You might have read my earlier Earth and Solar System blog about taking part in the Antarctic Search for Meteorites (ANSMET) programme. The project is funded by the Polar Office of the US National Science Foundation, NASA and the Smithsonian, and the science PI is Dr. Ralph Harvey of Case Western Reserve University. It has been running since 1976 exploring the ice of Antarctica for meteorites. So far about 20,000 meteorites have been collected and made available to the scientific community to study to understand planetary processes. Most of these meteorites originate from the asteroid belt, but some very rare ones have come from Mars and the Moon (see here for more details).I joined the team in 2011-2012 and have been very lucky to be invited back for the 2012-2013 season. We have now arrived on the ice – it has been a long trip… I first flew on the 23rd November 2012 from London Heathrow UK to Houston Texas in the USA. I had a couple of days in Houston to see some friends and then on the 26th Nov flew from Houston to Dallas, Dallas to Los Angeles. Most of the team gathered in LA airport and then we flew on together to Sydney Australia, and then Christchurch New Zealand. Somehow we missed the 27th Nov entirely (let us know if anything exciting happened!) and then on the 28th Nov in Christchurch we met with two other members of the team and spent a day preparing to depart to the ice.

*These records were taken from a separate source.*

Cu -2.132 3.436 2.106
Cu 4.558 3.436 2.107
Cu -4.515 4.267 2.132
Cu 2.175 4.266 2.132
Cu -6.934 5.098 2.114
Cu -0.244 5.098 2.113
Cu 6.446 5.098 2.114
Cu -9.309 5.943 2.128
Cu -2.62 5.943 2.129
Cu 4.07 5.943 2.128
Cu -5.015 6.751 2.132
Cu 1.674 6.751 2.131
Cu 8.363 6.751 2.131
Cu -0.706 7.58 2.118
Cu 5.984 7.581 2.117
Cu -3.088 8.426 2.11
Cu 3.601 8.426 2.109
Cu 1.212 9.229 2.107
Cu -1.171 10.059 2.132
Cu 1.211 1.516 4.178
Cu -1.175 2.341 4.175
Cu -3.563 3.165 4.18
Cu 3.128 3.163 4.18
Cu -5.957 3.998 4.179
Cu 0.734 3.997 4.178
Cu -1.659 4.821 4.177
Cu 5.03 4.821 4.177
Cu 2.645 5.65 4.186
Cu -4.045 5.65 4.188
Cu 9.333 5.65 4.185
Cu -6.437 6.475 4.183
Cu 0.252 6.474 4.182
Cu 6.941 6.476 4.18
Cu -2.134 7.31 4.181
Cu 4.555 7.311 4.179
Cu -4.52 8.133 4.179
Cu 2.169 8.133 4.177
Cu -0.219 8.956 4.18
Cu -2.613 9.79 4.181
Cu 1.684 10.614 4.176
Cu -0.218 1.236 6.236
Cu -2.605 2.063 6.238
Cu 1.693 2.888 6.239
Cu -0.696 3.72 6.238
Cu -3.087 4.544 6.242
Cu 3.604 4.543 6.242
Cu -5.474 5.373 6.246
Cu 1.215 5.371 6.243
Cu 7.902 5.373 6.243
Cu -7.865 6.198 6.238
Cu -1.176 6.2 6.241
Cu 5.514 6.2 6.238
Cu -3.563 7.029 6.244
Cu 3.126 7.029 6.24
Cu -5.951 7.854 6.245
Cu 0.736 7.853 6.241
Cu -1.654 8.682 6.243
Cu 5.037 8.684 6.239
Cu -4.043 9.512 6.243
Cu 2.646 9.512 6.239
Cu 0.255 10.336 6.239
Cu 0.259 2.614 8.297
Cu -2.125 3.442 8.302
Cu 4.559 3.439 8.312
Cu -4.516 4.262 8.305
Cu 2.172 4.255 8.298
Cu -6.903 5.095 8.302
Cu -0.211 5.099 8.303
Cu 6.473 5.098 8.305
Cu -2.605 5.922 8.3
Cu 4.085 5.921 8.296
Cu -4.99 6.75 8.31
Cu 1.698 6.751 8.303
Cu 8.391 6.752 8.298
Cu -7.381 7.571 8.303
Cu -0.694 7.576 8.306
Cu 6.004 7.579 8.294
Cu -3.089 8.409 8.306
Cu 3.603 8.409 8.299
Cu 1.209 9.235 8.299
Cu -1.177 10.057 8.303
Cu 0.738 11.716 8.291
Cu 1.21 1.511 10.347
Cu 2.65 5.605 10.335
Cu 4.587 7.309 10.331
Cu 1.704 10.621 10.348
Cu -0.686 11.423 10.35
Cu -1.169 2.342 10.37
Cu 3.125 3.136 10.379
Cu -3.545 3.154 10.369
Cu 0.739 3.985 10.364
Cu -1.63 4.824 10.355
Cu 5.046 4.822 10.368
Cu -4.03 5.628 10.36
Cu -6.406 6.467 10.373
Cu 0.285 6.478 10.375
Cu 6.987 6.476 10.359
Cu -2.135 7.308 10.354
Cu -4.522 8.134 10.381
Cu 2.159 8.153 10.353
Cu -0.227 8.948 10.375
Cu -2.608 9.787 10.371
Cu 4.089 9.782 10.37
Cu 1.644 2.881 12.448
Cu 3.679 4.433 12.431
Cu -2.998 4.52 12.41
Cu 5.619 6.232 12.381
Cu -7.853 6.268 12.383
Cu -1.171 6.255 12.385
Cu -3.595 6.972 12.396
Cu 9.784 6.971 12.389
Cu 5.065 8.734 12.438
Cu 2.672 9.593 12.449
Cu 0.328 10.312 12.404
Cu -0.68 3.715 12.452
Cu 1.18 5.309 12.461
Cu 7.957 5.333 12.458
Cu -5.437 5.354 12.466
Ag 3.116 6.975 12.493
Cu -5.942 7.831 12.479
Cu 0.684 7.88 12.479
Cu 7.45 7.861 12.474
Cu -1.701 8.682 12.455
Cu -4.008 9.513 12.455
Cu 0.246 1.623 14.645
Cu 2.615 2.378 14.595
Cu -1.761 3.238 14.59
Cu 0.671 4.055 14.577
Cu -3.687 4.932 14.631
Cu -5.525 6.568 14.6
Cu 1.149 6.562 14.605
Cu 7.848 6.565 14.586
Cu -0.734 8.172 14.608
Cu 5.953 8.157 14.604
Cu -5.102 9.038 14.588
Cu 1.595 9.029 14.587
Cu 4.018 9.848 14.572
Cu -2.674 9.861 14.57
Cu -0.337 10.729 14.631
Cu 3.001 4.938 14.655
Cu -1.26 5.658 14.658
Cu 5.419 5.67 14.665
Cu -3.1 7.421 14.65
Cu 2.092 11.451 14.653
Cu 3.592 7.431 14.836
Cu -0.289 2.98 16.671
Cu 2.099 3.781 16.674
Cu -2.209 4.614 16.691
Cu 4.484 4.618 16.7
Cu 0.205 5.444 16.677
Cu 6.905 5.448 16.672
Cu -6.479 5.456 16.674
Cu -4.099 6.289 16.685
Cu 2.575 6.276 16.735
Cu 9.279 6.29 16.682
Cu -8.394 7.102 16.688
Cu -1.704 7.1 16.693
Cu 5.009 7.095 16.75
Cu -6.01 7.935 16.678
Cu 0.681 7.932 16.683
Cu 7.372 7.93 16.681
Cu -3.631 8.778 16.67
Cu 3.048 8.803 16.729
Cu -1.241 9.579 16.667
Cu 5.444 9.575 16.668
Cu 1.137 10.414 16.691
Cu 1.155 2.698 18.744
Cu -3.147 3.521 18.748
Cu -0.756 4.353 18.746
Cu 5.94 4.357 18.745
Cu -5.05 5.182 18.742
Cu -2.664 6.008 18.75
Cu -6.961 6.84 18.747
Cu -0.272 6.833 18.749
Cu -4.573 7.67 18.742
Cu 8.806 7.667 18.745
Cu -2.186 8.493 18.741
Cu 0.201 9.317 18.748
Cu -1.7 10.973 18.742
Cu 0.681 11.805 18.75
Cu 3.544 3.524 18.751
Cu 1.634 5.174 18.759
Cu 4.027 6.005 18.773
Cu 6.429 6.832 18.766
Cu 2.112 7.669 18.766
Cu 4.503 8.496 18.765
Cu 2.589 10.162 18.762
Cu -1.707 3.252 20.813
Cu 0.685 4.084 20.813
Cu -3.614 4.91 20.814
Cu 3.075 4.908 20.824
Cu -1.228 5.733 20.812
Cu 5.465 5.732 20.821
Cu -5.529 6.57 20.808
Cu 1.158 6.567 20.817
Cu 7.854 6.567 20.815
Cu -3.138 7.394 20.804
Cu 3.551 7.394 20.818
Cu 10.241 7.394 20.807
Cu -7.443 8.223 20.815
Cu -0.752 8.221 20.813
Cu 5.938 8.222 20.822
Cu -5.049 9.047 20.811
Cu 1.639 9.05 20.819
Cu -2.654 9.88 20.807
Cu 4.034 9.884 20.816
Cu -0.267 10.703 20.815
Cu 2.117 11.533 20.817
Cu -0.253 2.993 22.863
Cu 2.129 3.823 22.891
Cu -2.17 4.627 22.886
Cu 4.521 4.626 22.888
Cu 0.21 5.471 22.879
Cu 6.903 5.471 22.879
Cu -4.096 6.302 22.863
Cu 2.592 6.301 22.868
Cu -8.391 7.112 22.87
Cu -1.702 7.111 22.867
Cu 4.989 7.11 22.873
Cu -6.014 7.955 22.882
Cu 0.675 7.955 22.884
Cu 7.365 7.954 22.884
Cu -3.596 8.787 22.861
Cu 3.094 8.789 22.866
Cu -1.214 9.617 22.888
Cu 5.476 9.618 22.89
Cu 1.176 10.422 22.888
Cu 3.557 11.268 22.878
Cu -0.75 12.094 22.866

Trying on clothes to test out for use in Antarctica. I wont be using this sort of suit, but have a lovely big red parka to wear. Image: Antarctic Search for Meteorites Program / Katherine Joy

Trying on clothes to test out for use in Antarctica. I wont be using this sort of suit, but have a lovely big red parka to wear. Image: Antarctic Search for Meteorites Program / Katherine Joy

We visited the CDC facility at the Antarctic Center and choose what clothes we would take with us: it is very important to get the clothes choice right so that you are comfortable in the cold desert of Antarctica. We each get issued with a big red parka which is stuffed with Canadian goose down, a pair of ‘bunny boots’ which protect your feet from the -40°C ice, and a thick pair of wind-proof trousers. There are many choices of gloves, hats and thermal underwear layers as well. I even tried on a full down suit – and although it was very warm I decided that it was a bit too heavy to take with me (I hope I don’t regret this later). I also have quite a bit of kit that I brought with me last time.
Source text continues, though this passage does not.